2—clergy wear, pre-Reformation
NOTE: I originally wrote a segment for each of the 61 points Frank Viola and George Barna make in their book, Pagan Christianity, about traditions in the institutional church not based on scripture. After writing it, I chose to not include this segment merely as I felt that in wouldn’t be an interesting radio commentary.
My name is Tom; this is Simple Church Minute
In Mark chapter 7, the scribes and Pharisees accused Jesus of not following their traditions, which were based on, but not part of Tanak, what the church now calls the Old Testament. In verse 5, Jesus calls them hypocrites, which wasn’t sensitive to their feelings, but then, Jesus knew men’s hearts. (Note: I considered substituting Mk. 12:38 for this paragraph).

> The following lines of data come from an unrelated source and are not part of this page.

Calculated properties

Formula  Symmetry  experiment  Functional  ΔH$_f$ [eV per atom]
LaPtAu  P$\bar{6}$2m, no. 189  -  r²SCAN  -1.04
LaSc$_3$Si$_3$  R3c, no. 161  -  r²SCAN  -0.69
LiBeP  P4/nmm  -  r²SCAN  -0.67
Ba$_3$MoO$_5$  I4/mcm, no. 140  -  r²SCAN  -2.58
Cu$_4$O  Pmmm, no. 47  -  r²SCAN  -0.27
Ge$_3$N$_4$  R$\bar{3}$m, no. 166  Ge3N4 (phase not stated): formation enthalpy = -65.3 kJ/mol (298 K)  r²SCAN  -0.07
ZnSc$_2$S$_4$  Imma, no. 74  -  r²SCAN  -1.71
BiScSe$_3$  Pnma, no. 62  -  r²SCAN+rVV10  -1.15
ZnW$_2$O$_5$  P2$_1$, no. 4  -  r²SCAN  -1.95
Cu$_7$V$_2$O$_6$  P$\bar{3}$, no. 147  -  r²SCAN+U  -1.14
Zr$_2$WSe$_7$  P1, no. 1  -  r²SCAN+rVV10  -1.10
BiHg$_3$Se$_4$Br  P6$_3$mc, no. 186  -  r²SCAN+rVV10  -0.35
Sr$_3$NiPt$_5$  R$\bar{3}$m, no. 166  -  r²SCAN  -0.78
Sr2N2S  P42/mmc  -  r²SCAN  -1.35
Cu$_2$FeGaS$_4$  P222$_1$, no. 17  -  r²SCAN  -0.62
YNi$_4$PSe$_4$  R3, no. 146  -  r²SCAN+rVV10  -0.80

Simulation summary

We ran PET-OMat-S (machine-learned potential) on Co₂AuSn₄ [R3̄m] and found that its B_0 is 93 GPa. We ran EAM (force field) on Al₂Cu [I4/mmm] and found that its B_0 is 178 GPa. Experiment gives Al2Cu (I4/mcm) a bulk modulus of 117 GPa (powder, equation of state fit). We ran PET-OMat-S (machine-learned potential) on Fe2TeSeS2 [Pm] and found that its B_0 is 119 GPa. We ran r²SCAN on MoCoIrGe [F4̄3m] and found that its B_0 is 268 GPa. We ran EAM (force field) on Co₂PtPdNi₄ [Pmm2] and found that its B_0 is 187 GPa. We ran PET-OMat-S (machine-learned potential) on Pb5CdSe6 [C2/m] and found that its B_0 is 48 GPa. When Hg₂ZnSe₂Te [I4̄m2] is calculated with Stillinger-Weber (force field), the B_0 is 51 GPa. When Co₄P₆N₁₂O [I4̄3m] is calculated with PET-OMat-S (machine-learned potential) (remark: not the ground state), the B_0 is 151 GPa. When YSc₂GaN₄ [Cm] is calculated with GGA-PBEsol, the B_0 is 180 GPa. We ran MACE-MPA-0 (machine-learned potential) on Sc₄CoPd₂Zn [R3̄m] and found that its B_0 is 89 GPa. When NiCo₂ [Fd3̄m] is calculated with BEEF-vdW, the B_0 is 172 GPa. When YGaPbSi [P4/mmm] is calculated with SevenNet-l3i5 (machine-learned potential), the B_0 is 59 GPa. We ran r²SCAN on TaNi₆Sb [P4/mmm] and found that its B_0 is 206 GPa. We ran r²SCAN on RhGa₂Al₆ [P6̄2m] and found that its B_0 is 89 GPa. We ran SevenNet-l3i5 (machine-learned potential) on Fe2Pt3Ni7 [C2/m] and found that its B_0 is 192 GPa. When Cs₂PtCl₄IBr [I4mm] is calculated with MACE-MPA-0 (machine-learned potential), the B_0 is 8 GPa. When Rb₂Ag₂HfSe₄ [C222] (in the Rb₂Ag₂HfS₄ lattice) is calculated with MACE-MPA-0 (machine-learned potential), the B_0 is 25 GPa. When CoNi₃Al₂ [P4mm] is calculated with MACE-MPA-0 (machine-learned potential), the B_0 is 157 GPa. When NaAlTe2 [I-42d] is calculated with r²SCAN, the B_0 is 24 GPa. When GaAl4N2As3 [I-4m2] is calculated with PET-MAD-S 1.6 (machine-learned potential), the B_0 is 101 GPa. When Ba2IrPdO6 [Fm-3m] is calculated with GGA-PBEsol (remark: doubtful: the cells may be in different spin or electronic states, so their differences needn't come from the stated change), the B_0 is 144 GPa. When ZrV₆Mn₂ [C2/m] is calculated with r²SCAN, the B_0 is 191 GPa. When Sr₂BiSbO₂S₃ [P1̄] (P1̄ ordering, 80% unlike pairs) is calculated with MACE-MPA-0 (machine-learned potential), the B_0 is 40 GPa. We ran PET-OMat-S (machine-learned potential) on Au₄Ag₃CdIn [P1̄] (P1̄ ordering, 100% unlike pairs) and found that its B_0 is 102 GPa.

Simulation summary

La4Mg3W3O18 [P-1]; HSE; net magnetic moment 0.00 μB/atom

Simulation summary

When cubic Nb3 O8 W1 in Pm-3m (uniaxial ε_[111] = +2.4%, ε_⊥ = 0) is calculated with HSE06, the lowest optical phonon at the zone centre (negative if imaginary) is -457.8 cm⁻¹.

Simulation summary

| Formula | Space group | System | Functional | V/N [Å^3/atom] |
|---|---|---|---|---|
| Ru$_3$V$_5$ | P4/mmm | +0.75% biaxial strain in the (001) plane | r2SCAN | 13.4 |
| AlIrMgRh | F$\bar{4}$3m | - | PET-OMat-S (machine-learned potential) | 14.2 |
| Lu2NBi | P4/nmm | - | r2SCAN | 21.8 |
| Al$_2$BaO$_6$Zr | P2$_1$/c | +1.2% biaxial strain in the (001) plane | MACE-MPA-0 (machine-learned potential) | 14.4 |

Within DFT-LDA, Sr2HfZrO6 (P4/mcc) is found to have a calculated electronic band gap of 3.85 eV.
Within DFT (PBEsol), orthorhombic hafnium oxide HfO2 (No. 29) is found to have a theoretical density of 10.70 g/cm3, an average nearest-neighbor distance of 2.054 Å, a unit-cell edge length a of 5.205 Å, a cell parameter along the b axis of 4.998 Å, a unit-cell parameter c of 5.021 Å and a smallest separation between any hafnium atom and another atom of 2.026 Å. When HfO2 (tetragonal, P42/nmc) is measured, the density is 10.1 g/cm³.
orthorhombic Sr-Ni-Bi compound SrNiBi4 (No. 51) was studied in DFT (PBE), where its E_f equals -0.16 eV atom⁻¹.
Ti2SiPb (P-6m2) (-1.5% biaxial strain in the (0001) plane) was studied in r2SCAN+rVV10, where its average DOS within approximately ±0.2 eV of the Fermi level equals 0.665 states/eV per atom.
Within DFT (PBE), Ga5ScN6 (P3m1) is found to have a calculated direct band gap of 1.873 eV.
Within PBE+D3(BJ), triclinic O2Si (No. 1) is found to have a volume of 17.0 Å^3/atom. Experimentally, it has a volume of 14.74 Å³/atom (diffraction).
Within DFT (PBEsol), trigonal cesium vanadium molybdenum oxide CsVMo2O8 (No. 164) (shear strain of +3% between the [11-20] and [0001] directions) is found to have a maximum local spin moment of 1.517 Bohr magnetons, an energy relative to the unstrained structure of 0.916 meV per atom and a shearing stress (τ) of 0.541 GPa.
Within DFT-LDA, rhombohedral indium gallium nitride In2Ga3N5 (No. 160) is found to have an E_f of -0.49 eV atom⁻¹.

The early church did not have a distinction between clergy and laymen; you can’t find it in the New Testament. Shortly after the death of the apostles, some men started taking such positions in churches. Most were orators, and they wore white, an idea they may have borrowed from Plato. When Roman Emperor Constantine made Christianity legal, clergy changed to match that of Roman officials, as Roman pagan priests had done earlier. Later, the color changed to purple, and the designs on the robes became more elaborate. Next came the idea that clergy were never to be seen in public wearing normal clothing, and after that, the idea that these special clothes had mystical and symbolic meanings. By the 7th and 8th centuries, vestments were accepted as sacred objects inherited from the Old Testament Levites. It must be remembered that, by this time, the average person had no access to the Bible to know what it said. Paul wrote in Colossians 2 verse 8, “Beware lest anyone cheat you through philosophy and empty deceit, according to the traditions of men, according to the basic principles of the world, and not according to Christ.”